The lessons I learned at Girl Up were not just leadership skills. They were my first political
education. Girl Up taught me that young women can organize, disrupt, and demand justice on
their own terms. That foundation is what pushed me to create Climate Sirens, a feminist
movement that refuses to replicate colonial or patriarchal models of climate work.
From the start, I knew that CS is about centering our girls on the margins, as the authors of their
own liberation. That ethos, born from my Girl Up journey, shaped everything we built. Today,
Climate Sirens is a transnational force with 30 team members across 12 countries, many of
them displaced, persecuted, or living on the frontlines of climate harm.
Through our Umriden Collective, we co-create natural beauty products with women’s
cooperatives in Morocco. We pay women the full value of their labor and reinvest profits directly
into their communities. Already, the work has generated sustainable incomes for hundreds of
women while disrupting the wasteful models of the beauty industry. We have trained more than
5,000 young women in climate resilience, entrepreneurship, and leadership. But training alone
is not the point. What matters is that each of those women leaves knowing she deserves to be a
decision-maker in shaping our planet’s future.
Girl Up taught me that lesson, and I carry it forward by telling every girl we reach: your leadership is not optional, it is essential.

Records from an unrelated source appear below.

formula	symmetry	theory	remark	highest phonon wavenumber at q = 0 (without LO–TO splitting) [cm^-1]
orthorhombic MgZn2N3	Cmc21, no. 36	ML-r2SCAN	without LO-TO splitting	1040
monoclinic Sc2Se3O10	P21/c, no. 14	ML-r2SCAN	without LO-TO splitting	964
cubic HfZrRa2O6	Fm-3m, no. 225	ML-r2SCAN	without LO-TO splitting	755
rhombohedral SrBa3C4O12	R-3c, no. 167	ML-r2SCAN	without LO-TO splitting	1483
monoclinic Mo4Li3O8	P2, no. 3	ML-HSE06	without LO-TO splitting	689
triclinic Bi4P2O9	P1, no. 1	ML-r2SCANh	without LO-TO splitting	1070
triclinic FeBa2B36F36	P-1, no. 2	ML-r2SCAN	without LO-TO splitting	1485
TiZrSi2O8	I-4m2	ML-r2SCAN	without LO-TO splitting	1013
Values estimated by a neural network for real and hypothetical materials (not first-principles results)

ML-r2SCAN meta-GGA run on CaSc3Pd in Pnma, #62 finished: localized surface plasmon resonance quality factor −ε1/ε2 at 633 nm = 0.28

Beyond relief, we are creating spaces of care as resistance. Our healing circles, first online, now
expanding into living circles in Egypt, Syria, and Lebanon, are safe spaces where young women
come together to grieve, to breathe, and to plan. In a region scarred by war and displacement,
these circles insist that healing itself is a political act of defiance. Digitally, we have reached over
26,000 people with campaigns that link climate breakdown to militarism, colonialism, and
gender-based violence. And at the highest levels, UNGA, COP29, CSW, we have carried our
feminist manifesto into spaces that were never built for us, refusing to sanitize our rage.

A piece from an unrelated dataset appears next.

hexagonal intermetallic AgAu6Zn6 [P6/mmm, #191]; ML-r2SCAN; mean linear CTE at 300 K 19.2 ppm/K
(001) orthorhombic intermetallic Ca3Zr3Ga8 surface [Immm, #71]; ML-r2SCAN; surface energy σ 0.93 J/m^2
rhombohedral LiRhO2 (0001) grown on InGaTe3 (0001) [P6_3/mmc]; ML-r2SCAN+rVV10 (remark: this method failed a lab check); work of separation W_sep 0.50 J/m^2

If Girl Up was the soil that nurtured my feminist leadership, then Climate Sirens is the forest that
grew out of it. My commitment has never been to wait for permission or beg for inclusion. It has
been to build platforms for other girls, to claim space, to create new tables, and to reimagine
futures where women and girls lead with power, rage, and love. Girl Up taught me that feminist
values are not abstract. They are making sure no girl is ever left to fight alone. Looking ahead, I
want to carry this foundation into law school and specialize in international human rights and
humanitarian law. My goal is to expand legal protections for women globally, to make sure
women have not only safety, but also political power, economic independence, and the ability to
lead climate solutions on the world stage.



Girl Up gave me my first community, my first platform, and my first belief that young women can
change systems. That belief is no longer an idea. It is my life’s work. I hope Girl Up continues to
grow as the radical, global sisterhood that first shaped me. I want to see Girl Up invest even
more in girls from the Global South, the ones who are often closest to the crisis yet furthest from
resources. In 15 years, I hope Girl Up is not only amplifying voices but also shifting power, so
that girls everywhere are not just heard but are the ones making the rules.
If you could give advice to your younger self, either when you started with Girl Up or
before you joined, what would you say?
I would tell her: Your rage is not too much. Your dreams are not too big. You don’t need to wait
until you are older, richer, or more experienced to lead. You are ready now. Trust that the fire in
you is the beginning of something much larger.